*Task details:*
Using the page on sending pod logs from EKS clusters into HLA, answer these questions briefly.
1. What do the procedures and examples come without, according to the disclaimer?
2. Which manifest was selected and applied to the cluster?
3. Under "kind: ServiceAccount", what namespace is given?

Sending Pod Logs From EKS Clusters into HLA

Will Hallam · ‎11-15-2022

Disclaimer: The procedures and examples provided herein come with no support or warranty, explicit or implied. Caveat emptor!

Introduction

ServiceNow Health Log Analytics ("HLA") is a powerful lever to use for tapping into the wellspring of data which steadily pours out of your Kubernetes clusters. Its machine learning engine can speed new application onboarding and allow you to detect anomalous behavior before it turns into a user-impacting event. Here's an example of how I set up logs to flow from an EKS cluster into Health Log Analytics.

Cribl Makes it Easier

This process was made much easier by using the free cloud-hosted Cribl Stream (https://cribl.cloud). This combination of flexible log ingestion, routing, and propagation with an intuitive UI helped me to streamline the creation of my HLA data inputs as well as keep an eye on the data flowing through them. In addition, by instantiating my log pipelines via Cribl I was able to include support for historical archiving and querying of my logs.

Cluster-Side Setup

To capture logs from application pods, I opted to use one of the manifests provided in the Fluentd Daemonset for Kubernetes Git repo (https://github.com/fluent/fluentd-kubernetes-daemonset). Since Cribl Cloud comes with an Elastic API endpoint, I selected the fluentd-daemonset-elasticsearch-rbac manifest and applied it to my cluster, with the following tweaks:

---
apiVersion: v1
kind: ServiceAccount
metadata:
  name: fluentd
  namespace: kube-system

---
apiVersion: rbac.authorization.k8s.io/v1
kind: ClusterRole
metadata:
  name: fluentd
rules:
- apiGroups:
  - ""

*Data records:*
* KNa4SbO5 (C2/m), O migration by the vacancy mechanism, charge: -2, path: the easiest: ML-HSE06 on a learned potential's paths E_mig 0.91 eV
* LaRh2 contact to ZnSe(110): ML-r²SCAN interface energy -0.50 J/m^2
* cubic MgB2O4 (Fd-3m, cubic): ML-r²SCAN isotopically pure average lattice thermal conductivity at 300 K (r2SCAN, BTE) 29.5 W m-1 K-1
* monoclinic Bi2In2Mg2Rh (C2/m, monoclinic): ML-r²SCAN estimated E_gap 0.00 eV
* interface between CuZn(110) and TiB(210) (FeB structure): ML-r²SCAN+rVV10 (remark: this method failed a lab check) reversible work per unit area to separate the interface into two free surfaces 3.32 J/m^2
* orthorhombic Ag2MgSe2 (Fmm2, orthorhombic): ML-r²SCAN electronic dielectric constant 7.00
* melt-quenched amorphous Ba0.49Si0.28Al0.23O1.4: ML-r²SCAN+rVV10 (remark: a learned potential made the glass) gravimetric density 4.31 g/cm^3
* orthorhombic MgSrGe (Pnma, orthorhombic), (001) slab: ML-r²SCAN workfunction 2.21 eV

At the ML-DFT-r2SCAN level, amorphous Hf73Sr13Ta10Al4 oxide (remark: a learned potential made the glass) shows a static relative permittivity εr of 17.7. At the ML-r²SCAN+rVV10 level, hexagonal FrMgI3 (#194) shows an electron effective mass m* of 0.44 m0. At the ML-DFT-r2SCAN level, the (101) surface of tetragonal Au2HfGa (#87) shows a work function Φ of 4.66 eV. At the ML-DFT-HSE06 level, tetragonal BiCuSnO2S (#129) shows a predicted VBM–CBM gap of 1.13 eV. According to ML-DFT-r2SCAN, Ba2HfThW2N8 (Pmmm) has an electron effective mass m* of 0.51 m0. At the ML-r²SCAN+rVV10 level, P4/mmm potassium tetrachloroplatinate (100)/I4/mmm diplatinum silicide (100) (remark: this method failed a lab check) shows a work of separation per unit area of 0.27 J/m2. According to ML-DFT-r2SCAN, tetragonal ScZrSn4Rh3 (#129) has a ρ(300 K) of 45.8 uOhm cm. According to ML-DFT-r2SCAN, hexagonal Y6PtGa2 (#189) has a rigidity modulus of 29.9 GPa. At the ML-DFT-HSE06 level, monoclinic Y4Ta12O35S (#6) shows a predicted VBM–CBM gap of 2.99 eV. According to ML-DFT-r2SCAN, rhombohedral Hf2Rh3Ir (#166) has a bulk elastic modulus of 239 GPa. According to ML-DFT-r2SCAN, trigonal Zr9Ta3Zn4Ru16 (#162) has a ΔHf of -0.58 eV atom⁻¹. According to ML-DFT-r2SCAN, Ta2Cr3B4 (P21/c) has a predicted VBM–CBM gap of 0.00 eV. According to ML-DFT-PBEsol, the (001) surface of monoclinic Sc2O (#15) has a surface formation energy of 1.38 J/m2. At the ML-r²SCAN+rVV10 level, the Cd–Mg antisite pair in monoclinic MgHg2Cd2Se5 (#5) (charge: 0) shows a ΔE for site exchange of a nearby atom pair of -0.04 eV. At the ML-r²SCANh level, GaRe3O12 (R3m) (remark: without LO-TO splitting) shows a maximum zone-center phonon frequency (no LO-TO splitting) of 1090 cm^-1. According to ML-r²SCAN with HSE06 band edges, a vacant N site (Va_{N}) in monoclinic Sr2NbN3 (#15) (remark: further charges may be stable) has a trap level Et − Ev (+1/0) of 2.50 eV.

Estimates, from a fitted model

Columns: ML-estimated bandgap [electron volts]; ML-estimated Debye temperature [K]; ML-estimated highest phonon frequency [cm-1]; ML-estimated dielectric constant; ML-estimated average volume per atom [Å³]
GeSb is 0.63 220 214 20.5 26.3
K3MoClO4 [P4/nmm] is 4.6 240 899 6.1 20.6
Ba2AgMoP5O17 is 2.4 370 1231 8.5 13.89
Pd2I2O7 is 1.5 220 776 7.9 15.21
Ga4Te3 is 1.1 220 235 21.3 27.3
TaPb3O4F3 is 3.7 210 820 59 16.09
LiBr0.88Cl0.12 is 7.3 270 205 12.9 20.6
Rb2Sn2Hg3Te8 is 1.1 120 201 13.8 36.2
NaGeAsP2S8 is 2.6 220 578 9.3 23.7
Sc0.2ZnHgTe1.8 is 1.0 160 238 16.4 29.2
K4Sr2ErNb5O18 is 3.5 440 862 48.1 14.17
Eu0.05Ba0.95Se is 3.0 200 132 12.0 35.5
Ag3As0.68In0.32S3 is 1.9 150 367 18.1 21.1
HgAgAsO3 is 2.4 190 726 11.8 15.54
NbPO4 is 3.1 450 1132 14.2 12.68
RbCeSe0.5S1.5 is 2.4 220 262 10.5 30.7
At the ML-r²SCAN with HSE06's shift level, a-As24Ge44S14Se18 (remark: a learned potential made the glass; this method failed a lab check) shows a predicted E_g (Tauc) of 0.72 eV.
At the ML-r²SCAN with HSE06's shift level, amorphous Hf59La41 oxynitride with 26% N (remark: a learned potential made the glass; this method failed a lab check) shows a predicted E_g (Tauc) of 3.63 eV.
According to ML-r²SCAN with HSE06's shift, a-Nb0.67Si0.33O2.335 (remark: a learned potential made the glass; this method failed a lab check) has a predicted E_g (Tauc) of 4.37 eV.
According to ML-r²SCAN with HSE06's shift, a-Sc0.85La0.15O1.5 (remark: a learned potential made the glass; this method failed a lab check) has a predicted E_g (Tauc) of 5.36 eV.
At the ML-r²SCAN with HSE06's shift level, a-Te0.54Ge0.46O2 (remark: a learned potential made the glass; this method failed a lab check) shows a predicted E_g (Tauc) of 3.87 eV.
At the ML-r²SCAN with HSE06's shift level, amorphous Si45B21P17Mo17 oxide (remark: a learned potential made the glass; this method failed a lab check) shows a predicted E_g (Tauc) of 4.46 eV.
At the ML-r²SCAN with HSE06's shift level, amorphous Nb46Ti24Co23Ta7 oxide (remark: a learned potential made the glass; this method failed a lab check) shows a predicted E_g (Tauc) of 4.07 eV.
At the ML-r²SCAN with HSE06's shift level, a-Ge16Lu14S70 (remark: a learned potential made the glass; this method failed a lab check) shows a predicted E_g (Tauc) of 2.55 eV.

In2AsP [R3m], Mg on In's site
functional: ML-HSE
remark: further charges may be stable
(0/-) charge transition level above the VBM: 0.03 eV

Lu2Mg2CuAs4Au [P3m1], Ge atom occupying an As lattice site (GeAs)
functional: ML-DD-RSH-CAM
remark: further charges may be stable
(0/-) charge transition level above the VBM: 0.00 eV

CuLuSrTe3 [Cmcm], B atom occupying a Te lattice site (BTe)
functional: ML-r2SCAN+rVV10 with HSE06 band edges
remark: further charges may be stable
(0/-) charge transition level above the VBM: 0.15 eV

CdAg2SiTe2Se2 [C2], Si-site vacancy (VSi)
functional: ML-r2SCAN+rVV10 with HSE06 band edges
remark: further charges may be stable
(0/-) charge transition level above the VBM: 0.87 eV

YOF [P21/c], Zr atom occupying an Y lattice site (ZrY)
functional: ML-r2SCAN with HSE06 band edges
remark: further charges may be stable
(0/-) charge transition level above the VBM: 6.06 eV

Al2O3 [R-3c], C atom occupying an O lattice site (CO)
functional: ML-PBE0
remark: further charges may be stable
(0/-) charge transition level above the VBM: 4.01 eV

Ge2TeSe [Pm], P atom occupying a Se lattice site (PSe)
functional: ML-r2SCAN+rVV10 with HSE06 band edges
remark: further charges may be stable
(0/-) charge transition level above the VBM: 0.00 eV

AlZnLiTe3 [P-31c], Li-site vacancy (VLi)
functional: ML-DD-RSH-CAM
remark: further charges may be stable
(0/-) charge transition level above the VBM: 0.22 eV

Ga2SiS5 [P1], Br atom occupying a S lattice site (BrS)
functional: ML-r2SCAN+rVV10 with HSE06 band edges
remark: further charges may be stable
(0/-) charge transition level above the VBM: 2.38 eV

Co6TeO12 [R-3], Co-site vacancy (VCo)
functional: ML-HSE
remark: further charges may be stable
(0/-) charge transition level above the VBM: 1.38 eV

MgZnTeSe [R3m], N on Se's site
functional: ML-DD-RSH-CAM
remark: further charges may be stable
(0/-) charge transition level above the VBM: 0.16 eV

Na3SbO3 [I-43m], H interstitial defect (H_i)
functional: ML-HSE
remark: further charges may be stable
(0/-) charge transition level above the VBM: 2.79 eV

CaMg2Bi2 [P-3m1], Hf on Mg's site
functional: ML-r2SCAN+rVV10 with HSE06 band edges
remark: further charges may be stable
(0/-) charge transition level above the VBM: 1.00 eV

cubic double perovskite BiBa2SbO6, Co atom occupying a Sb lattice site (CoSb)
functional: ML-r2SCAN with HSE06 band edges
remark: further charges may be stable
(0/-) charge transition level above the VBM: 0.53 eV

zircon-type ZrSiO4, vanadium atom occupying a Zr lattice site
functional: ML-PBE0
remark: further charges may be stable
(0/-) charge transition level above the VBM: 2.69 eV

YMnO3 [Pnma], Mn on Y's site
functional: ML-r2SCAN with HSE06 band edges
remark: further charges may be stable
(0/-) charge transition level above the VBM: 1.53 eV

formula; space group; theory; lowest photon energy with direct absorption coefficient α_dir ≥ 1 μm⁻¹ [eV]
triclinic Si8H8F3Sb3O4S2; P-1; ML-r2SCAN+rVV10 shifted to the HSE06 gap; 2.93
1. LiSbS2 (C2/c, No. 15): ML-r²SCAN+rVV10 energy of formation -0.80 eV per atom
2. AgCs4Br5 (I4, No. 79): ML-r²SCAN+rVV10 hole mass 6.9 m_e
3. Ga0.875Al0.125As/Al0.6875In0.3125P on a (110) Si substrate: ML-HSE06 with spin–orbit coupling (remark: this method failed a lab check) electron barrier from the first layer into the second -0.29 eV
4. Ti2Pd3 on AlGaN2(0001): ML-r2SCAN meta-GGA interface energy 0.61 J/m²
Estimates from a network trained on simulations for known or invented materials:

Li3Ti4Pt4Al3Sn in R3m was studied in ML-r²SCAN+rVV10, where its bulk modulus K equals 152 GPa.

Within ML-r²SCAN, EuCo8P5 in Pmmn is found to have a bulk modulus K of 191 GPa.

# Values estimated by a neural network for possibly hypothetical materials

crystal, symmetry, functional, energy of formation [eV/atom]
Sc4GeCBi, Cmcm, ML-r2SCAN meta-GGA, -0.83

Neural-network predictions.

LaPd7 (space group Fm-3m) / ML-r2SCAN / G 35.3 GPa
RuSi₂P₄ (space group P1) / ML-r2SCAN / G 103 GPa
Ni₃Cu₂Ga₅ intermetallic (space group P4/mmm) / ML-r2SCAN / G 45.5 GPa
ZnNi₂Pd₁₀RhAu₂ (space group Cm) / ML-r2SCAN / G 55 GPa
La₄RhNi₃ intermetallic (space group P-62m) / ML-r2SCAN / G 14.1 GPa
VFeH (vanadium iron hydride) (space group P-62m) / ML-r2SCAN / G 103 GPa
BaBi4O6Br2 (space group I4/mmm) / ML-r2SCAN+rVV10 / G 29.7 GPa
Co₃Cu₅ intermetallic (space group P4/mmm) / ML-r2SCAN / G 68 GPa
C₁₆H₁₄NPS₂ (space group Pc) / ML-r2SCAN+rVV10 / G 4.62 GPa
Ba₅(BO₃)₃Cl (space group R3m) / ML-r2SCAN / G 23.7 GPa
Ag₄Au₅Sn intermetallic (space group P4/mmm) / ML-r2SCAN / G 18.1 GPa
Y9RhN6F5 (space group Cm) / ML-r2SCAN / G 68 GPa
Ba₂MgPd₂ intermetallic (space group P-62m) / ML-r2SCAN / G 14.4 GPa
Pb₂UF₈ (lead uranium fluoride) (space group I4/mmm) / ML-r2SCAN+U+rVV10 / G 21.7 GPa
LiHf₆Pt₆Pb₃Au₃ (space group P-4) / ML-r2SCAN / G 53 GPa
K₂Sr₄Hf₁₈O₂₇ (potassium strontium hafnium oxide) (space group P-31m) / ML-r2SCAN / G 92 GPa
# Predictions of a model fitted to DFT for known or invented materials

Si$_{17}$Hf$_6$S$_{77}$ glass by ML-r2SCAN meta-GGA (remark: a learned potential made the glass) => static dielectric constant 5.64
β-B$_3$Si, substitutional As on the Si site by ML-r2SCAN with HSE06 band edges (remark: further charges may be stable) => transition level above valence band (+1/0) 1.87 eV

Machine-learning estimates for possibly hypothetical materials

When Li3LuAs2 (Ibam) is calculated with ML-r2SCAN + SOC, the valence spin splitting is 0.00 meV.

ML-r2SCAN+rVV10 gives the single-layer α-In2Se3 (octahedral In down)/TiTe2 interface a work of adhesion W_adh for rigid separation of 0.26 J m⁻². ML-r2SCAN+rVV10 predicts that a neutral vacant oxygen site in trigonal Cs2Ga2Sb2O7 (No. 164) (O-rich) has a defect formation energy of 3.88 eV.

{"compound": "Rb2NbSi2F15", "space_group": "No. 15", "method": "ML-HSE06", "ε_inf": 1.94}
{"compound": "CrSiTeO8", "space_group": "No. 2", "method": "ML-HSE06", "ε_inf": 3.22}
{"compound": "AlF3", "space_group": "C2/m", "method": "ML-r²SCAN", "electronic contribution to the dielectric constant from r2SCAN": 1.86}
{"compound": "LiBiSe2", "space_group": "No. 166", "method": "ML-PBEsol+U, on the structure from r²SCAN+rVV10", "ε_inf": 12.6}
{"compound": "Na4SrGe3O9", "space_group": "No. 155", "method": "ML-HSE06", "ε_inf": 2.60}
{"compound": "Ba5P8", "space_group": "No. 12", "method": "ML-HSE06", "ε_inf": 7.91}
{"compound": "CuZn2InSe4", "space_group": "No. 82", "method": "ML-r²SCAN+rVV10 and HSE06", "ε_inf": 7.13}
{"compound": "C2H3KS3", "space_group": "No. 14", "method": "ML-r²SCAN", "ε_inf": 3.26}
{"compound": "scheelite-type erbium orthovanadate", "method": "ML-HSE06", "ε_inf": 4.42}
{"compound": "Li2Mn4FeAlO8", "space_group": "No. 9", "method": "ML-HSE06, on the structure from r²SCAN+U", "ε_inf": 3.50}
{"compound": "CuAl3O5", "space_group": "P21/c", "method": "ML-r²SCAN+U and HSE06", "ε_inf": 3.45}
{"compound": "Cs2RbB3S6O24", "space_group": "No. 156", "method": "ML-HSE06", "ε_inf": 2.23}
{"compound": "ordered In0.25Al0.75P", "space_group": "No. 215", "method": "ML-r²SCAN", "electronic contribution to the dielectric constant from r2SCAN": 7.89}
{"compound": "Ge3Mo2O12", "space_group": "No. 14", "method": "ML-r²SCAN", "electronic contribution to the dielectric constant from r2SCAN": 4.71}
{"compound": "Al2V5InO16", "space_group": "No. 119", "method": "ML-HSE06", "ε_inf": 3.79}
{"compound": "CsBa2Al3Te3", "space_group": "No. 81", "method": "ML-r²SCAN and r²SCAN+rVV10", "ε_inf": 9.3}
Estimates, from a fitted model

Each compound, then its ML-estimated atomic volume Ω [Å³]
Na8ThMo6O24 14.72
FeH8Pa5N2Cl3 13.68
RbNaNpS3 26.8
Pa0.8La0.2Ge 23.5
NaUVO6 [P21/c] 14.69
UTiTa2O10 13.33
Ba6ThTa3In3O20 14.64
U2Ir6O19 12.11
RbNpW2O8 14.22
Na6U2Te4O21 [P-1, no. 2] 13.94
Ba2K2UTe4O2 31.3
U5H2S2 18.43
Na2U3P2O15 15.00
ThAlSn2 25.5
U2GeP2H2O14 [P2_1/c, no. 14] 13.74
ThFe6 [Pnma] 14.68
Sr2PaInO6 14.70
PuNa5I6 [C2/m, no. 12] 35.2
TlCuUIr3 17.08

Compound, Functional, Interface energy per unit area [J m⁻²]
interface between VNi2 and Ge(001), ML-r2SCAN meta-GGA, 0.7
{"formula": "Tutton's salt Cs2Mg(SO4)2·6H2O", "xc": "ML-r²SCAN", "estimated band gap E_g [eV]": 5.95}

{"formula": "F-43m Li2AgSb(110)/F-43m LiZnN(110) interface", "xc": "ML-r²SCAN+rVV10", "remark": "this method failed a lab check", "W_sep [J m⁻²]": 1.11}
{"formula": "Pm-3m Ca3PN(110) on Fm-3m Cu(111), fit 3", "xc": "ML-r²SCAN+rVV10", "remark": "this method failed a lab check", "W_sep [J m⁻²]": 1.19}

*Written response:*
1. Support or warranty, explicit or implied.
2. The fluentd-daemonset-elasticsearch-rbac manifest.
3. kube-system